• [Text segment]

:::::

Shir Hever
Middle East Eye / November 3, 2022
Several of the party’s notorious MPs will likely get cabinet positions in the new Netanyahu-led government.
After the fifth attempt in three years, an Israeli election has finally delivered a decisive victory for the right-wing camp with ultra-nationalist parties emerging as the biggest winners.
Tuesday’s election was perhaps most notable for the rise of the Religious Zionism party, which will help seal the return of Benjamin Netanyahu as Prime Minister.
The far-right alliance was put together from several smaller lists, including Otzma Yehudit (“Jewish Power”), Noam, which fights for conservative “family values”, the National Union-Tekuma and Jewish Home.
With all the votes counted, results show that the alliance has won 14 seats in the 120-seat parliament, the Knesset, more than any religious-nationalist party in the history of the state. It is now the third largest party in the Knesset, after Netanyahu’s Likud and Yair Lapid’s Yesh Atid (“There is a Future”). The final results will not be certified until 9 November.
The politicians who head Religious Zionism – few of whom are women – are likely to occupy key ministerial positions in the upcoming Netanyahu-led government. These were their top ten candidates in Tuesday’s vote:
1) Bezalel Smotrich
The 42-year-old leader of the party is a lawyer and settler. Smotrich has described his desire to “abort” any hope Palestinians have of ever achieving equality in the “Land of Israel” (his term for all of historic Palestine): by them leaving, living as servants of Jewish citizens or being killed.

:::::

Using the article on the Religious Zionism party, decide whether each statement below agrees with it. Reply yes or no for each one, and quote the exact words that decide it.
1. The alliance won 14 seats in the Knesset.
2. The alliance is now the second largest party in the Knesset.
3. The leader of the party is 42 years old.

• [Data excerpt]
:::::

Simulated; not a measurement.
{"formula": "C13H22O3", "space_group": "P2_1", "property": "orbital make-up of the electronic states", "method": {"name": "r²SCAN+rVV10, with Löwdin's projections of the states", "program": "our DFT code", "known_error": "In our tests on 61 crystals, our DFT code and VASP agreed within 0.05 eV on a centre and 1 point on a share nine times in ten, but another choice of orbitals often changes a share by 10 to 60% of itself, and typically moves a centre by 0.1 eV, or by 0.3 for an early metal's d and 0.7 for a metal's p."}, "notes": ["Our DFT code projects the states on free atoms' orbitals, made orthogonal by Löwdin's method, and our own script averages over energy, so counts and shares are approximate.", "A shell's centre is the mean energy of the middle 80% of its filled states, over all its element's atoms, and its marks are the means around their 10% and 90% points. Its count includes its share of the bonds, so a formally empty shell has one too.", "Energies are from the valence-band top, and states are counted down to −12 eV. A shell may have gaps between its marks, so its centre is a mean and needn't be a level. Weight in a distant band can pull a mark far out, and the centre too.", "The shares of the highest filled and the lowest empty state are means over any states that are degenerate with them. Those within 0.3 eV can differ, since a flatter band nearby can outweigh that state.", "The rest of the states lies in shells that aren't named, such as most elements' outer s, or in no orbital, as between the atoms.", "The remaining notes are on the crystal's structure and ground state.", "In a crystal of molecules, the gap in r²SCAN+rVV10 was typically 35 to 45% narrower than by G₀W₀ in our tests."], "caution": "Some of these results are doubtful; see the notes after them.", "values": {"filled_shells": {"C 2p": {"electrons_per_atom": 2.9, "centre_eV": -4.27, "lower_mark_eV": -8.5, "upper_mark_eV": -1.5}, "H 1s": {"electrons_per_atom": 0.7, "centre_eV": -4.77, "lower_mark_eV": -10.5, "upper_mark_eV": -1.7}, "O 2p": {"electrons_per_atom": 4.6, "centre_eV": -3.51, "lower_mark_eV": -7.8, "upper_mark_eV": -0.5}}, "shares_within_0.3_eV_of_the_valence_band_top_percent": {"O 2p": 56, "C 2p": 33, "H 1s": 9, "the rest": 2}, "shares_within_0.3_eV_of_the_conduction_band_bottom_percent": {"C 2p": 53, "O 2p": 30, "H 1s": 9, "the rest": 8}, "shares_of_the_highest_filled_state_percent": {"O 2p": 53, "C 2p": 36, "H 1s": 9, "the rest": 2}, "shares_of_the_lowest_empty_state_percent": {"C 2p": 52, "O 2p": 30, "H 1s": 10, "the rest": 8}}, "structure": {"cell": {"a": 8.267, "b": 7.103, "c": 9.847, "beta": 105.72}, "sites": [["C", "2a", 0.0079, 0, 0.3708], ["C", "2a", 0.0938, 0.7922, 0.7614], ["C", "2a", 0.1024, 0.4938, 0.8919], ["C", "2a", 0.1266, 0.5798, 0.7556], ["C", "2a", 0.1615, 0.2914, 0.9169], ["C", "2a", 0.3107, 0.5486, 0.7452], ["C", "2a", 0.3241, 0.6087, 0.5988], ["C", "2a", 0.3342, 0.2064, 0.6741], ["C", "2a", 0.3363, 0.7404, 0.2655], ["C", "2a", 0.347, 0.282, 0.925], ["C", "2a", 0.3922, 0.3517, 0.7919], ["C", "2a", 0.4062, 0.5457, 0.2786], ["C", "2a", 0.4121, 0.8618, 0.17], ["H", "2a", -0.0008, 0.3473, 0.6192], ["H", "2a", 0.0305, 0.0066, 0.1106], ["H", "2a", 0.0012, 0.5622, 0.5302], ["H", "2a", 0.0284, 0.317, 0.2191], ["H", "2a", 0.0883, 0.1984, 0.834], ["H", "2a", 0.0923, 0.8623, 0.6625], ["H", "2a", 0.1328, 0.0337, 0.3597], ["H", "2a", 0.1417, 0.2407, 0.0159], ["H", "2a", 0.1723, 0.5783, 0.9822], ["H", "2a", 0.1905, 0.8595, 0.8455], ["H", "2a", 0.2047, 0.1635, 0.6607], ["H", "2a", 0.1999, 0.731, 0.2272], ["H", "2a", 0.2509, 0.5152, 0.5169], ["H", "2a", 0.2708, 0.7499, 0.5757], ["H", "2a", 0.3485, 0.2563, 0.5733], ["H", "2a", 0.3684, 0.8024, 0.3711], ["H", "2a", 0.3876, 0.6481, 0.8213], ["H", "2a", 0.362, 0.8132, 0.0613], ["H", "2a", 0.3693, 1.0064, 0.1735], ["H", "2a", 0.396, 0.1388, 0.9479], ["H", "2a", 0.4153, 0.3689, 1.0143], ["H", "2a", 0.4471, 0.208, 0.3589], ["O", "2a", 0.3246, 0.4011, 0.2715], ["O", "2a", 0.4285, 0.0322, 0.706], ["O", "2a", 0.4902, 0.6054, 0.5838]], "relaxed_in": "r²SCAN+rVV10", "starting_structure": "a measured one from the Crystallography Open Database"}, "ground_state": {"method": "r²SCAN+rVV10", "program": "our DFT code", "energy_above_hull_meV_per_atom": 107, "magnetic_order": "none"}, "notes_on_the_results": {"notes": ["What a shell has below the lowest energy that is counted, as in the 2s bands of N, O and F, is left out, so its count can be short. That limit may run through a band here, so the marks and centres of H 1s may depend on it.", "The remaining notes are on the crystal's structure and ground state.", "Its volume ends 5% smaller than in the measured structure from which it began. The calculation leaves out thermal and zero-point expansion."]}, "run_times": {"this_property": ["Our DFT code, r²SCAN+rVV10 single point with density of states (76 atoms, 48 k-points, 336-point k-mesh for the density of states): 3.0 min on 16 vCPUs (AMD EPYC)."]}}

:::::

• [Answer to this problem]
1. Yes: "the alliance has won 14 seats in the 120-seat parliament, the Knesset"
2. No: "It is now the third largest party in the Knesset"
3. Yes: "The 42-year-old leader of the party"